Problem description
Among the entries below, extract exactly the lines that run from the one with "zero phonon line" through the one with "energy barrier: 5.68 eV", both ends included.

Data records

DFT results

[DFT (LDA)] orthorhombic PbTiCSn [Pmm2], pressure: 2 GPa: volume = 21 Å³/atom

Computed values

non-crystalline SiO$_{2}$ with 4.1 surface OH groups per square nanometer, reaction [C4H7O2]* + MoO2Cl2 → Cl* + [C4H7O2]MoO2Cl at a full inhibitor layer of butanoic acid (bound by nPrCOOH + OH* → C4H7O2* + H2O; 3.4 per nm²), less one molecule per cell,, surface cell area 1.45 nm², p = 10 Pa
functional: transition-state theory on rev-vdW-DF2//r²SCAN+rVV10
remark: not checked against measurements; from a constrained structure, not a true saddle; one patch of a glass that a learned potential made; the separated products may be too high; the slab has a lower form; with estimated vibrations
log10 of the net rate per site in s⁻¹, ignoring competing reactions (250 °C): -9.1
log10 of the net rate per site in s⁻¹, ignoring competing reactions (400 °C): -7.3
log10 of the net rate per site in s⁻¹, ignoring competing reactions (550 °C): -6.1

P42/nmc tetragonal Hf$_{0.5}$Zr$_{0.5}$O$_{2}$, Er on 18.8% of cation sites, compensating O vacancies on 4.69% of O sites, σ = 0, single SQS configuration, Hf$_{13}$Zr$_{13}$Er$_{6}$O$_{61}$
functional: LDA
remark: the same calculation in r2SCAN+rVV10 missed its lab check; the polar phase is strongly distorted; a more distorted form of the stress-free polar phase is lower; the tetragonal cell is distorted, and is tetragonal only on average; nearer to cubic than to tetragonal
energy relative to the polar Pca21 phase: -80.5 meV per formula unit

InSb in F$\bar{4}$3m, cubic, (111) coherent twin boundary, rotational twin, in-plane biaxial tension, ε = +2%
functional: PBEsol on r²SCAN geometries
remark: not checked against measurements
fault energy: 20.8 mJ/m²

tungstenite (WS$_{2}$) in P6$_{3}$/mmc, hexagonal, Ag$_{\mathrm{W}}$
functional: r²SCAN+rVV10 with HSE06 band edges
remark: a lower state may be missing
zero phonon line (hole capture at charge -2): 1.20 eV
relaxation energy (hole capture at charge -2): 0.04 eV
emission width at 300 K (hole capture at charge -2): 0.11 eV

1H-WSe$_{2}$ monolayer, free-standing, with two side-by-side Se vacancies in the upper Se plane and one Ag atom, where the adatom comes to rest after approaching the upper face
functional: r²SCAN+rVV10
Bader charge of Ag: 0.03 e
Hirshfeld moment of Ag: 0.08 μB
net spin moment: 1 μB
shortest Ag-W distance: 2.76 Å

Ti-doped polar orthorhombic HfO$_{2}$ (Pca2₁) with Ti on 6.25% of cation sites, (001) layer biaxially strained by -1%, one Hf$_{30}$Ti$_{2}$O$_{64}$ quasirandom cell, no configurational averaging
functional: r²SCAN+rVV10
mean Bader charge of Ti: 2.36 e
mean Bader charge of Hf: 2.73 e
mean Bader charge of O: -1.35 e

amorphous In_1Ga_5O_x
functional: r²SCAN
remark: a learned potential made the glass
mean Bader charge of In: 1.98 e
mean Bader charge of Ga: 1.97 e
mean Bader charge of O: -1.32 e

TiAl$_{3}$ in I4/mmm, tetragonal, single Ti self-diffusion hop by the vacancy mechanism, 3.83 Å hop along (0, -1, 0) in fractional coordinates, D0_22 phase
functional: PBEsol
remark: not checked against measurements; another atom leaves its site on the way
energy barrier: 5.68 eV

monoclinic ZrO$_{2}$ in P2$_{1}$/c, monoclinic, Ge$_{\mathrm{Zr}}$, total magnetic moment 1 μB for q = +1 and 0 μB for q = 0
functional: HSE06
mass-weighted displacement ΔQ between the charge states (+1/0): 2.39 amu^½ Å
largest displacement of an atom between the charge states (+1/0): 0.12 Å

CoCp2 adsorbed on Si(111), with one H on each top Si atom, 0.87 intact molecules per nm²
functional: r²SCAN+rVV10
remark: not checked against measurements; the gap nearly closes, so it's sensitive to the cell and method
adsorption energy (negative if bound): -0.40 eV

gaseous AlH2(tBu), name: (tert-butyl)dihydridoaluminium
functional: B2GP-PLYP-D3(BJ)//ωB97X-D3(BJ)
vertical ionization energy: 8.96 eV
adiabatic ionization energy: 8.05 eV

CH$_{2}$NH* dissociation into CH$_{2}$* and NH* on Ir(111)
functional: harmonic transition-state theory on optB88-vdW//rev-vdW-DF2
remark: the same calculation in rev-vdW-DF2 missed its lab check on barriers
log10 of the forward rate constant in s⁻¹ (200 °C): -0.2
log10 of the forward rate constant in s⁻¹ (300 °C): 2.2
log10 of the forward rate constant in s⁻¹ (400 °C): 4.0
log10 of the backward rate constant in s⁻¹ (300 °C, per site at unit coverages): 0.7
log10 of the reaction probability per collision from the gas (300 °C): -0.8

SiO$_{2}$ on Si$_{0.75}$Ge$_{0.25}$(001) biaxially strained to the Si lattice constant, interstitial H (charge -1; 0.2 Å into the amorphous SiO2 from the interface; nearest its centre are H at 0.0 Å, Si at 1.6 Å and O at 2.3 Å) in a stack
functional: PBEsol on HSE06 geometries
remark: atoms' shifts narrowly missed their lab check; one small model of the interface; the alloy is an ordered stand-in
initial-state Si 2p binding-energy shift caused by the defect (one atom 2.8 Å from the defect's centre): -0.27 eV
initial-state Si 2p binding-energy shift caused by the defect (one atom 3.1 Å from the defect's centre): -0.42 eV
initial-state Si 2p binding-energy shift caused by the defect (one atom 3.2 Å from the defect's centre): -0.37 eV
initial-state O 1s binding-energy shift caused by the defect (one atom 3.2 Å from the defect's centre): -0.30 eV
initial-state Si 2p binding-energy shift caused by the defect (one atom 3.5 Å from the defect's centre): -0.46 eV
initial-state Si 2p binding-energy shift caused by the defect (one atom 3.6 Å from the defect's centre): -0.32 eV

NO adsorbed on Si-terminated IrSi(011) (axes b < a < c)
functional: detailed balance with unit sticking on RPBE//rev-vdW-DF2
remark: the same calculation in rev-vdW-DF2 missed its lab check on binding energies
log10 of the desorption rate constant in s⁻¹ (200 °C): 7.6
log10 of the desorption rate constant in s⁻¹ (300 °C): 9.2
log10 of the desorption rate constant in s⁻¹ (400 °C): 10.4

the aqueous cleavage of the Ge-O bond of GeH2(SiH3)-OH (a cluster model of SiGe) by HF, 3 further explicit waters, etchant at 1 mol/L, associative path
functional: ωB97M-V/SMD//B3LYP-D4
remark: this method missed its lab check
Gibbs energy barrier at 25 °C (largest rise from the reactants or any minimum reached first): 63.8 kJ/mol
log10 of the Eyring rate per bond in s⁻¹ (25 °C, 1 mol/L of etchant): 1.6
log10 of the second-order Eyring rate constant per bond in L mol⁻¹ s⁻¹ (25 °C, dilute limit): 1.6

adsorbed CCCC on Al/Rh-terminated RhAl(110)
functional: RPBE//rev-vdW-DF2
remark: the same calculation in rev-vdW-DF2 missed its lab check
formation energy (against CH4(g) and H2(g)): 9.16 eV

gas-phase reaction Te(NEtMe)2 → Te(NHMe)(NEtMe) + C2H4
functional: PBE0-D3(BJ)
remark: not checked against measurements
reaction enthalpy at 298 K: 93.5 kJ/mol
reaction entropy at 298 K and 1 bar: 175 J/(mol K)

amorphous multicomponent oxide with In, Ga and Zn cations in a mole ratio of 1:1:2, Zn atom (bonded to 4 O; 3.83 Å from the defect) at an O vacancy holding two H (charge 0; as two H on metals; the missing O was bonded to 1 In, 1 Ga and 2 Zn; nearest metals In at 1.9 Å, Zn at 2.4 Å, Zn at 2.4 Å, Ga at 2.7 Å and Zn at 3.4 Å)
functional: LAK on r²SCAN geometries
remark: such values missed their lab check; a learned potential made the glass; includes a lasting rearrangement of the glass
quadrupole coupling C_Q of ⁶⁷Zn: -13.4 MHz

substitutional Ru at the Ir site 0.3 Å below the Al/Ir-terminated IrAl(110) surface
functional: r²SCAN+rVV10 on rescaled rev-vdW-DF2 geometries
remark: the same calculation in rev-vdW-DF2 missed its lab check on pure metals
substitution energy (Ru taken from solid Ru, Ir returned to solid Ir): 0.80 eV
segregation energy (from the like site 4.4 Å deep, negative if this site is favored): 0.65 eV

erbium-doped HfO$_{2}$ in the polar Pca2_1 phase, Er on 6.25% of cation sites with compensating V_O on 1.56% of O sites, (001) film with ε$_{xx}$ = ε$_{yy}$ = +2% in the film plane, one quasirandom Hf$_{30}$Er$_{2}$O$_{63}$ supercell, monodomain, index 1 for the long axis, index 3 for the polarization direction relative to fluorite
functional: PBEsol
remark: not checked against measurements
piezoelectric constant d33,f of a clamped film (along its normal): -5.52 pm/V

beta-Si$_{3}$N$_{4}$, P$_{\mathrm{Si}}$-Ge$_{\mathrm{Si}}$ pair, charge state +1, C1 symmetry
functional: PBEsol at r²SCAN's lattice
mean distance from P to 4 N neighbours (for the defect's P): 1.658 Å

HF* → F* + H* on F-precovered Mo(110) (7.1 F atoms/nm²), in-plane cell area 1.12 nm²
functional: rev-vdW-DF2
remark: this method missed its lab check on clean surfaces' barriers
energy of the transition state less that on the clean surface, both relative to the gas: 0.40 eV

amorphous Ga-Zn oxide (Ga:Zn = 2:1), Ga atom (bonded to 4 O at 1.82 to 1.90 Å), defect-free, quenched sample 2
functional: LAK on r²SCAN geometries
remark: such values missed their lab check; a learned potential made the glass
quadrupole coupling C_Q of ⁷¹Ga: -12.0 MHz

amorphous InGaZnO4 of low density (5.53 g/cm³), O atom (bonded to 2 In and 1 Ga at 1.84 to 2.11 Å), defect-free, quenched sample 8
functional: LAK on r²SCAN geometries
remark: such values missed their lab check; a learned potential made the glass
quadrupole coupling C_Q of ¹⁷O: 4.94 MHz

amorphous HfO$_{2}$ layer between (001)-oriented TiN electrodes with an additional 5.2 oxygen atoms per square nanometre, added C atom (bonded to 1 N at 1.37 Å and 5 Ti at 2.08 to 2.24 Å; in the electrode's outer plane) at C on O's site (in the electrode's outer plane) in a stack
functional: r²SCAN ΔSCF
remark: atoms' shifts narrowly missed their lab check; one small model of the interface; the stack has a lower, rebuilt form; includes a wider rearrangement of the stack; atoms move off their sites; the oxide's binding energies are probably too high
core-level C 1s binding energy (from the Fermi level, calibrated to one measured line): 283.38 eV

substitutional Re on the Mo site in freestanding 2H-MoS$_{2}$ monolayer
functional: r²SCAN+rVV10
most stable charge with Fermi level in mid gap: 1 e

F⁻-induced scission of the Si-Br bond of the halogen-etched Si model cluster SiH(SiH$_{3}$)$_{2}$-Br in water, plus 3 explicit H2O, etchant conc. 1 M, proceeding associatively
functional: B3LYP-D4/C-PCM
remark: this method missed its lab check; rough, as its top isn't a saddle
Gibbs energy rise at 25 °C (between the two points that set ωB97M-V's barrier): 39.6 kJ/mol

InAs in F$\bar{4}$3m, cubic, 1/2[1$\bar{1}$0](111) slip, shuffle-set slip, ε$_{zz}$ = +3% (z along the slip-plane normal), with the work term for the corresponding constant stress
functional: PBEsol on r²SCAN geometries
remark: not checked against measurements
unstable stacking fault energy (relaxed only along the normal): 761 mJ/m²

reaction Si2H6* → 2 SiH3* on Si-terminated ZrSi2(021) (axes c < a < b)
functional: harmonic transition-state theory on optB88-vdW//rev-vdW-DF2
remark: the same calculation in rev-vdW-DF2 missed its lab check on barriers; DFT didn't follow the whole path
log10 of the backward rate constant in s⁻¹ (300 °C, per site at unit coverages): -3.0
log10 of the reaction probability per collision from the gas (300 °C): -0.5

amorphous multicomponent oxide with In, Ga and Zn cations in a mole ratio of 3:1:1, H on metal at interstitial H (charge -1)
functional: HSE06 on r²SCAN geometries
remark: such values missed their lab check, which had only other elements; a learned potential made the glass; most sites include a lasting rearrangement of the glass; most sites probably have a lower form
size of the quadrupole coupling C_Q of ²H (mean over the 4 sites where it's bonded to 1 In and 1 Zn): 0.051 MHz

H segregant at the Ti-terminated Ir(111)/TiN(111) coincidence interface, one solute per 1.02 nm² of interface, lattice-matched at 16:13 surface cells with a 13.9° twist, mismatch strain of 0.8% and 0.8% taken up by TiN
functional: r²SCAN
remark: not checked against measurements; an idealized interface, with no sites tried inside the TiN; the conductor would break within itself first
free-surface segregation energy from an interstitial site in bulk Ir (negative if bound) (solute on the TiN fracture surface): -2.41 eV

free pair of neutral lithium and potassium atoms, lowest potential curve found, separated-atom asymptote set to zero
functional: scalar-relativistic Hartree-Fock
remark: not checked against measurements
interaction energy (2 Å apart): 1.955 eV
interaction energy (2.2 Å apart): 1.360 eV
interaction energy (2.4 Å apart): 0.904 eV
interaction energy (2.6 Å apart): 0.554 eV
interaction energy (2.8 Å apart): 0.299 eV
Calculated properties

* AsAu2GaSe4 [I-4]: hybrid DFT (HSE06) theoretical lowest direct band-gap energy E_dir 1.365 eV
* Al5InP2As4 [P3m1]: hybrid DFT (HSE06) theoretical lowest direct band-gap energy E_dir 2.051 eV, 50th-percentile optical transition energy 5.150 eV
* MgNa2Se4Sn [I-4], using the MgAg2SnSe4 cell parameters: MN15 theoretical lowest direct band-gap energy E_dir 4.205 eV
* SSn [P21/m], (010) plane strained biaxially by +1.5%: hybrid DFT (HSE06) theoretical lowest direct band-gap energy E_dir 1.444 eV, E(ε) − E(0) 1.193 meV/atom, avg. in-plane stress (+ = tension) 0.520 GPa; vs experimental value: unstrained SSn (orthorhombic puckered-layer (Pmcn), Pnma): smallest direct gap = 1.28 eV (300 K, polarized reflection/transmission)
* BaLiTe3Y [P21/m], using the BaYLiSe3 cell parameters: AM05 theoretical lowest direct band-gap energy E_dir 0.436 eV
* S4Se2TiZr2 [P3m1]: r2SCAN+D3(BJ) theoretical lowest direct band-gap energy E_dir 0.292 eV
* ordered Hg0.6Zn0.4S [I-4m2]: DFT-LDA theoretical lowest direct band-gap energy E_dir 0.356 eV
* GeO4Pb2 [Pmc21]: HSEsol theoretical lowest direct band-gap energy E_dir 1.013 eV
* CsKSeTe [P3m1]: DFT (PBEsol) theoretical lowest direct band-gap energy E_dir 0.911 eV
* AsCd2Cs4Mg2Sb3 [Fmm2]: DFT (PBEsol) theoretical lowest direct band-gap energy E_dir 0.344 eV
* HfTe2I2 [P-1]: HSE06+D3 theoretical lowest direct band-gap energy E_dir 1.619 eV
* MoSe2 [P-6m2], 1 GPa: DD-PBE0 theoretical lowest direct band-gap energy E_dir 1.895 eV; vs experimental value: MoSe2 (P63/mmc) at ambient pressure: smallest direct gap = 1.54 eV (spectroscopic ellipsometry)
* GeS7Se3Sn4 [P3m1], using the ZrSn4S7Se3 cell parameters: evGW0@PBEsol theoretical lowest direct band-gap energy E_dir 1.346 eV
* AuClS2 [C2221], -0.5% uniaxial strain parallel to [100]: HSE06+D3 theoretical lowest direct band-gap energy E_dir 1.900 eV, 50th-percentile optical transition energy 3.239 eV, E(ε) − E(0) 0.225 meV/atom, uniaxial stress (tension positive) -0.532 GPa
* Li3ClI2 [Imm2]: SCAN+rVV10 theoretical lowest direct band-gap energy E_dir 4.737 eV
* AlKTe2 [I4/mcm]: DD-r2SCANH theoretical lowest direct band-gap energy E_dir 3.053 eV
Calculations on ordered Ba0.5Sr0.5Hf0.5Ti0.5O3 [Pmmm, No. 47] (+2% (100) biaxial strain, out-of-plane dimension fixed) with PET-OMAD-S (machine-learned potential) yield a strain energy of 12.68 meV per atom and a mean in-plane stress σ∥ (positive = tensile) of 7.377 GPa.
With optB88-vdW, we obtain for SnMo3Te8 [Pm] (remark: doubtful: it includes the strain energy of another functional's geometry) an enthalpy of formation of -0.09 eV atom⁻¹.
Calculations on BAlN2 [P-6m2, No. 187] with DFT-r2SCAN yield a conduction-band effective mass of 0.51 m_e.
With vdW-DF-C09, we obtain for Ni3Sn3Sb [Cm, No. 8] (ε_biax = +1.5% in the (100) plane) a density of states N(E) averaged over approximately EF ± 0.2 eV of 0.451 states/eV per atom, a strain energy of 4.216 meV per atom and a mean in-plane stress σ∥ (positive = tensile) of 2.496 GPa.
Calculations on Li2Cr3NbO8 [R-3m, No. 166] with revPBE (remark: not the ground state) yield a net magnetic moment μ of 0.64 μB per atom.
Calculations on Al3B3N5P [P3m1, No. 156] with rev-vdW-DF2 (remark: doubtful: the cell's symmetry or starting geometry may have kept it from a lower structure) yield a computed Eg of 1.13 eV.
With B3LYP, we obtain for KCdSb [P4/nmm, No. 129] (ε_biax = -1% in the (001) plane) a computed Eg of 0.00 eV.
Calculations on InFeO3 [P6_3/mmc, No. 194] with PET-OMat-S (machine-learned potential) yield a volume per atom of 12.3 Å³ per atom. Experimentally, it has a volume of 11.67 Å³/atom (296 K, diffraction).
With optB88-vdW, we obtain for Co4InGe3 [R3, No. 146] a net magnetic moment μ of 0.13 μB per atom.
With DFT-PBEsol, we obtain for In4GaAlP6 [P3m1, No. 156] a mh* (harmonic average over directions) of 0.211 m_e.
Calculations on AgSn [Pm-3m, No. 221] with r2SCAN+D3(BJ) (remark: doubtful: it includes the strain energy of another functional's geometry) yield a ΔE relative to P3m1 of 21.78 meV per atom.
With r2SCAN+rVV10, we obtain for ordered W0.25Mo0.75Te2 [Pm, No. 6] (+2% uniaxial deformation along [010], cell otherwise fixed) a density of states N(E) averaged over approximately EF ± 0.4 eV of 0.303 states/eV per atom.
With DFT-PBE, we obtain for ordered YSc1.5Al0.5N3 [C2/m, No. 12] a Voigt–Reuss–Hill shear modulus of 120.6 GPa and a VRH Young's modulus of 296.6 GPa.
With DFT-PBE, we obtain for CsH2SbO4 [P2_1, No. 4] (ε_biax = -0.75% in the (001) plane) (remark: doubtful) a mh* (harmonic average over directions) of 8.957 m_e.
Calculations on Pb3ZrTi2O9 [Pmm2, No. 25] (ε_biax = +1% in the (100) plane) with DFT-PBEsol (remark: doubtful) yield a conduction-band effective mass of 1.11 m_e.
Calculations on KTiPBr2 [P-6m2] with PET-MAD-S 1.6 (machine-learned potential) yield a volume per atom of 28.3 Å³ per atom.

Answer to this exercise
zero phonon line (hole capture at charge -2): 1.20 eV
relaxation energy (hole capture at charge -2): 0.04 eV
emission width at 300 K (hole capture at charge -2): 0.11 eV

1H-WSe$_{2}$ monolayer, free-standing, with two side-by-side Se vacancies in the upper Se plane and one Ag atom, where the adatom comes to rest after approaching the upper face
functional: r²SCAN+rVV10
Bader charge of Ag: 0.03 e
Hirshfeld moment of Ag: 0.08 μB
net spin moment: 1 μB
shortest Ag-W distance: 2.76 Å

Ti-doped polar orthorhombic HfO$_{2}$ (Pca2₁) with Ti on 6.25% of cation sites, (001) layer biaxially strained by -1%, one Hf$_{30}$Ti$_{2}$O$_{64}$ quasirandom cell, no configurational averaging
functional: r²SCAN+rVV10
mean Bader charge of Ti: 2.36 e
mean Bader charge of Hf: 2.73 e
mean Bader charge of O: -1.35 e

amorphous In_1Ga_5O_x
functional: r²SCAN
remark: a learned potential made the glass
mean Bader charge of In: 1.98 e
mean Bader charge of Ga: 1.97 e
mean Bader charge of O: -1.32 e

TiAl$_{3}$ in I4/mmm, tetragonal, single Ti self-diffusion hop by the vacancy mechanism, 3.83 Å hop along (0, -1, 0) in fractional coordinates, D0_22 phase
functional: PBEsol
remark: not checked against measurements; another atom leaves its site on the way
energy barrier: 5.68 eV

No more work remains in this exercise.